Reek eek mmm rk rotten and The Wake are two joined installations about the poetics of being eaten. Nine speakers, placed in an organic shape, play the sound of feeding vultures, sounds collected from Youtube and sound banks. Using an equaliser, the sounds have been amplified to create a musical scale based on the harmonic series in Indian raga music. Each speaker plays a different harmony, low or high, and is experienced as a fragment or a whole depending on where the viewer stands. The arrangement of the speakers imitates “a wake of vultures”, referring to a group of vultures feeding, thus its title, The Wake.
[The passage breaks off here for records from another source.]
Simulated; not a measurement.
{"formula": "CaCdGe", "space_group": "P-62m", "property": "Bader charges", "method": {"name": "r²SCAN, with Bader's analysis of the density", "program": "our DFT code", "known_error": "In our tests on over 100 crystals, our DFT code's and VASP's mean charges of an element differed by 0.01 e in the median, and by about 0.3 e at most, in perchlorates, where our DFT code's match a calculation with all the electrons."}, "notes": ["Sites are numbered by element in the order of the structure's list, and are given only where an element's atoms differ by 0.05 e or more.", "A Bader charge is not an oxidation state: in a salt it's usually smaller, and in an alloy it also counts how the atoms share the space.", "Our own script averages the atoms' charges, and gives any maximum of the density on a bond between two like atoms of a non-metal or metalloid to those atoms.", "Electrons between the atoms, as in an electride, count as an atom's unless the density has a maximum there."], "values": {"mean_charges_e": {"Ca": 1.37, "Cd": -0.04, "Ge": -1.33}, "charges_of_unlike_sites_e": {"Ge1": -1.13, "Ge2": -1.43}, "mean_basin_volumes_Å3": {"Ca": 14.5, "Cd": 23.8, "Ge": 30.6}}, "structure": {"cell": {"a": 7.305, "c": 4.472}, "sites": [["Ca", "3f", 0.4189, 0, 0], ["Cd", "3g", 0.7454, 0, 0.5], ["Ge", "1a", 0, 0, 0], ["Ge", "2d", "1/3", "2/3", 0.5]], "relaxed_in": "r²SCAN", "starting_structure": "a calculated one from the Materials Project"}, "ground_state": {"method": "r²SCAN", "program": "our DFT code", "energy_above_hull_meV_per_atom": 0, "magnetic_order": "none"}, "run_times": {"this_property": ["Our DFT code, r²SCAN single point with Bader charges (9 atoms, 539 k-points): 26 s on 4 vCPUs (AMD EPYC)."]}}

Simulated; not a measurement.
{"formula": "LiPdGaO4", "space_group": "Imma", "property": "elastic stiffness", "method": {"name": "r²SCAN, from the stresses under strains of about 1% with the atoms relaxed, at 0 K", "program": "dft", "known_error": "In our tests of r²SCAN on semiconductors and insulators without moments, the bulk modulus was typically 6% from the measured one (167 crystals), and the shear modulus 4%, mostly too high (57)."}, "notes": ["The constants are the independent ones, in Voigt's notation, with x along a and y in the plane of a and b.", "The first three moduli are a polycrystal's, as Hill's means of Reuss's and Voigt's bounds, and they give the sound speeds and the Debye temperature. The hydrostatic bulk modulus is a single crystal's, in the limit of zero pressure. The minimum conductivity is Cahill's estimate of what vibrations alone would carry in the same solid fully disordered, at high temperature, and isn't the crystal's.", "An elastically stable crystal can still have unstable vibrations.", "The remaining notes are on the crystal's structure and ground state.", "In our tests on compounds of Rh, Ir, Pd, Pt or Au with oxygen or a halogen, the gap in r²SCAN was typically 30 to 50% narrower than HSE06's, which may itself be too wide."], "structure": {"cell": {"a": 5.843, "b": 5.982, "c": 8.436}, "sites": [["Li", "4e", 0, 0.25, 0.6392], ["Pd", "4a", 0, 0, 0], ["Ga", "4c", 0.25, 0.25, 0.25], ["O", "8h", 0, 0.0272, 0.2376], ["O", "8i", 0.2284, 0.25, 0.0118]], "relaxed_in": "r²SCAN", "starting_structure": "a guess, made by putting other elements into another crystal's structure, and relaxing or resizing it with learned potentials"}, "values": {"bulk_modulus_GPa": 133, "shear_modulus_GPa": 70.1, "young_modulus_GPa": 179, "poisson_ratio": 0.28, "elastically_stable": true, "elastic_constants_GPa": {"C11": 231, "C12": 64.4, "C13": 91.4, "C22": 249, "C23": 101, "C33": 205, "C44": 86.2, "C55": 80.2, "C66": 50.8}, "density_g_per_cm3": 5.57, "hydrostatic_bulk_modulus_GPa": 133, "bulk_modulus_bounds_GPa": [133, 133], "shear_modulus_bounds_GPa": [68.2, 72.0], "universal_anisotropy_index": 0.29, "bulk_over_shear_modulus": 1.9, "young_moduli_along_x_y_z_GPa": [189, 197, 144], "linear_compressibilities_along_x_y_z_per_TPa": [2.68, 2.29, 2.55], "longitudinal_sound_speed_km_per_s": 6.38, "transverse_sound_speed_km_per_s": 3.55, "mean_sound_speed_km_per_s": 3.95, "debye_temperature_K": 537, "minimum_lattice_thermal_conductivity_W_per_m_K": 1.6}, "ground_state": {"method": "r²SCAN", "program": "dft", "energy_above_hull_meV_per_atom": 0, "magnetic_order": "none"}, "run_times": {"this_property": ["r²SCAN relaxation in a fixed cell for the elastic constants, 7 runs (14 atoms, 5×5×5 k-mesh): from 5 s (2 steps) to 42 s (4 steps) on 16 vCPUs (Intel Xeon), summing to 1.8 min."]}}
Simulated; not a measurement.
{"material": "amorphous Nb₀.₉Si₀.₁O₂.₄₅ on GaN", "family": "amorphous insulators on GaN and silicon carbide", "design": {"channel": "GaN", "host": "Nb", "guest": "Si", "share": 0.1, "nitrogen": 0}, "what": "one periodic stack of amorphous Nb₀.₉Si₀.₁O₂.₄₅ and GaN(0001), with two interfaces", "formula": "Ga120Nb28H18N120O85Si3", "method": "Quenched from the melt with the learned potential PET-MAD, and partly relaxed in r²SCAN with the channel's inner planes held. The barriers use this stack's line-up, HSE06 edges for the channel, and dielectric-dependent PBE0 edges for the vibrating glass. The channel is two mirrored halves, whose backs are capped with hydrogen and face each other across a gap.", "check_against_measurements": {"summary": "Barriers for holes were compared with 18 photoemission values from three groups, mostly of simple oxides on GaN. A change of insulator within one group's values was 0.63 eV off, against 1.03 eV for predicting no change, but among the metal oxides alone it was hardly better than predicting no change. Barriers for electrons failed the same check (1.6 eV off, no better than no change), and oxynitrides, the interface's own dipole and the other properties are unchecked.", "properties": {"barrier for holes": {"bar": "missed, with an error in a change of 0.63 eV, where 0.5 was allowed and predicting no change gives 1.03", "least_change_taken_as_resolved": "0.65 eV"}}, "failed": {"barrier for electrons": "an error in a change of 1.63 eV, against a bar of 0.50 and 1.60 for predicting no change"}}, "known_limit": "Against 12 measured cases on GaN and SiC, ten of this method's conduction edges were within about 0.8 eV, as often high as low. MgO's was about 3 eV too low, and that of an oxide of Al and Ti 1.5 eV too high. So a change in the barrier for electrons between insulators was no better than predicting none.", "caveats": ["By our own rule, a cell is partly crystallised if its cations' strongest Bragg peak is over half a perfect crystal's. Glassy ones have 0.15 to 0.4 of it, and some lie between.", "The hybrid's gaps of these glasses can miss those of real films by about 2 eV either way. Silica's is 9.9 eV against a measured 8.9 (Afanas'ev and Stesmans, 2000), and MgO's barriers on GaN are 2.3 eV for holes and 0.1 for electrons, against a measured 1.2 and 2.8 (Supardan and colleagues, 2019)."], "quench_ps": 13.8, "partly_crystallised": false, "strongest_bragg_peak_of_the_cations": 0.25, "barriers_ev": {"electrons": 0.726, "holes": 1.338}, "r2scan_gap_at_one_k_point_ev": 2.416, "largest_force_left_ev_angstrom": 0.473, "structure_from_learned_potential": {"lattice_angstrom": [[9.567, 5.524, 0.0], [-9.567, 5.524, 0.0], [0.0, 0.0, 49.583]], "sites_fractional": [["Ga", 0.9996, 0.5039, 0.5672], ["Ga", 0.1684, 0.8323, 0.5621], ["Ga", 0.0034, 0.0035, 0.5639], ["Ga", 0.1698, 0.3379, 0.5673], ["Ga", 0.3326, 0.6677, 0.5673], ["Ga", 0.3351, 0.1693, 0.5583], ["Ga", 0.5028, 0.4994, 0.5676], ["Ga", 0.6722, 0.841, 0.5695], ["Ga", 0.5006, 0.0068, 0.5674], ["Ga", 0.671, 0.3366, 0.5647], ["Ga", 0.8421, 0.6725, 0.5669], ["Ga", 0.836, 0.1699, 0.5672], ["N", 0.168, 0.6642, 0.5523], ["N", 0.336, 0.0028, 0.5515], ["N", 0.1696, 0.1733, 0.5521], ["N", 0.3378, 0.5031, 0.5543], ["N", 0.5018, 0.8376, 0.5557], ["N", 0.5029, 0.3353, 0.5518], ["N", 0.6705, 0.6716, 0.5558], ["N", 0.8355, 0.0029, 0.5534], ["N", 0.6689, 0.1678, 0.5533], ["N", 0.836, 0.505, 0.5525], ["N", 0.0022, 0.8366, 0.5514], ["N", 0.0026, 0.3375, 0.5543], ["Ga", 0.1666, 0.6647, 0.5133], ["Ga", 0.3344, 0.9992, 0.5122], ["Ga", 0.1654, 0.1679, 0.5125], ["Ga", 0.334, 0.5004, 0.5144], ["Ga", 0.5005, 0.8337, 0.5149], ["Ga", 0.5024, 0.3358, 0.5125], ["Ga", 0.6677, 0.6681, 0.515], ["Ga", 0.8324, 0.0, 0.514], ["Ga", 0.6672, 0.1665, 0.5139], ["Ga", 0.8346, 0.5015, 0.5136], ["Ga", 0.9993, 0.833, 0.5128], ["Ga", 0.0, 0.334, 0.5144], ["N", 0.0, 0.5, 0.5006], ["N", 0.1667, 0.8333, 0.5006], ["N", 0.0, 0.0, 0.5006], ["N", 0.1667, 0.3333, 0.5006], ["N", 0.3333, 0.6667, 0.5006], ["N", 0.3333, 0.1667, 0.5006], ["N", 0.5, 0.5, 0.5006], ["N", 0.6667, 0.8333, 0.5006], ["N", 0.5, 0.0, 0.5006], ["N", 0.6667, 0.3333, 0.5006], ["N", 0.8333, 0.6667, 0.5006], ["N", 0.8333, 0.1667, 0.5006], ["Ga", 0.0, 0.5, 0.4611], ["Ga", 0.1667, 0.8333, 0.4611], ["Ga", 0.0, 0.0, 0.4611], ["Ga", 0.1667, 0.3333, 0.4611], ["Ga", 0.3333, 0.6667, 0.4611], ["Ga", 0.3333, 0.1667, 0.4611], ["Ga", 0.5, 0.5, 0.4611], ["Ga", 0.6667, 0.8333, 0.4611], ["Ga", 0.5, 0.0, 0.4611], ["Ga", 0.6667, 0.3333, 0.4611], ["Ga", 0.8333, 0.6667, 0.4611], ["Ga", 0.8333, 0.1667, 0.4611], ["N", 0.1667, 0.6667, 0.4482], ["N", 0.3333, 1.0, 0.4482], ["N", 0.1667, 0.1667, 0.4482], ["N", 0.3333, 0.5, 0.4482], ["N", 0.5, 0.8333, 0.4482], ["N", 0.5, 0.3333, 0.4482], ["N", 0.6667, 0.6667, 0.4482], ["N", 0.8333, 1.0, 0.4482], ["N", 0.6667, 0.1667, 0.4482], ["N", 0.8333, 0.5, 0.4482], ["N", 0.0, 0.8333, 0.4482], ["N", 1.0, 0.3333, 0.4482], ["Ga", 0.1667, 0.6667, 0.4087], ["Ga", 0.3333, 1.0, 0.4087], ["Ga", 0.1667, 0.1667, 0.4087], ["Ga", 0.3333, 0.5, 0.4087], ["Ga", 0.5, 0.8333, 0.4087], ["Ga", 0.5, 0.3333, 0.4087], ["Ga", 0.6667, 0.6667, 0.4087], ["Ga", 0.8333, 1.0, 0.4087], ["Ga", 0.6667, 0.1667, 0.4087], ["Ga", 0.8333, 0.5, 0.4087], ["Ga", 0.0, 0.8333, 0.4087], ["Ga", 1.0, 0.3333, 0.4087], ["N", 0.0, 0.5, 0.3958], ["N", 0.1667, 0.8333, 0.3958], ["N", 0.0, 0.0, 0.3958], ["N", 0.1667,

Reek eek mmm rk rotten is a text work that onomatopoetically* narrates a feast on the dead. Created specifically for the space referred to as the Cathedral at Röda Sten Konsthall, it references stained glass church windows and aims to enhance the beauty of the space and the narrative being told. Reek eek mmm rk rotten was written through actively listening and transcribing a more than humans’ feast. It is also a consideration of an alternative death care service* and the ecological cycle of being eaten and eating.
* An onomatopoeia is a word that phonetically imitates, resembles, or suggests the sound that it describes.
** Cultures and religions use vultures for their funeral rites, such as the Zoroastrians or Tibetans, laying their dead out to be eaten as a last sacrifice or, more importantly, making the act of dying part of an ecological cycle.
The Wake & Reek eek mmm rk rotten were shown as part of the exhibition dhak dhak ho-hum ah eekff iii ie at Röda Sten Konsthall, 2022, curated by Amila Puzić & Mia Christersdotter Norman.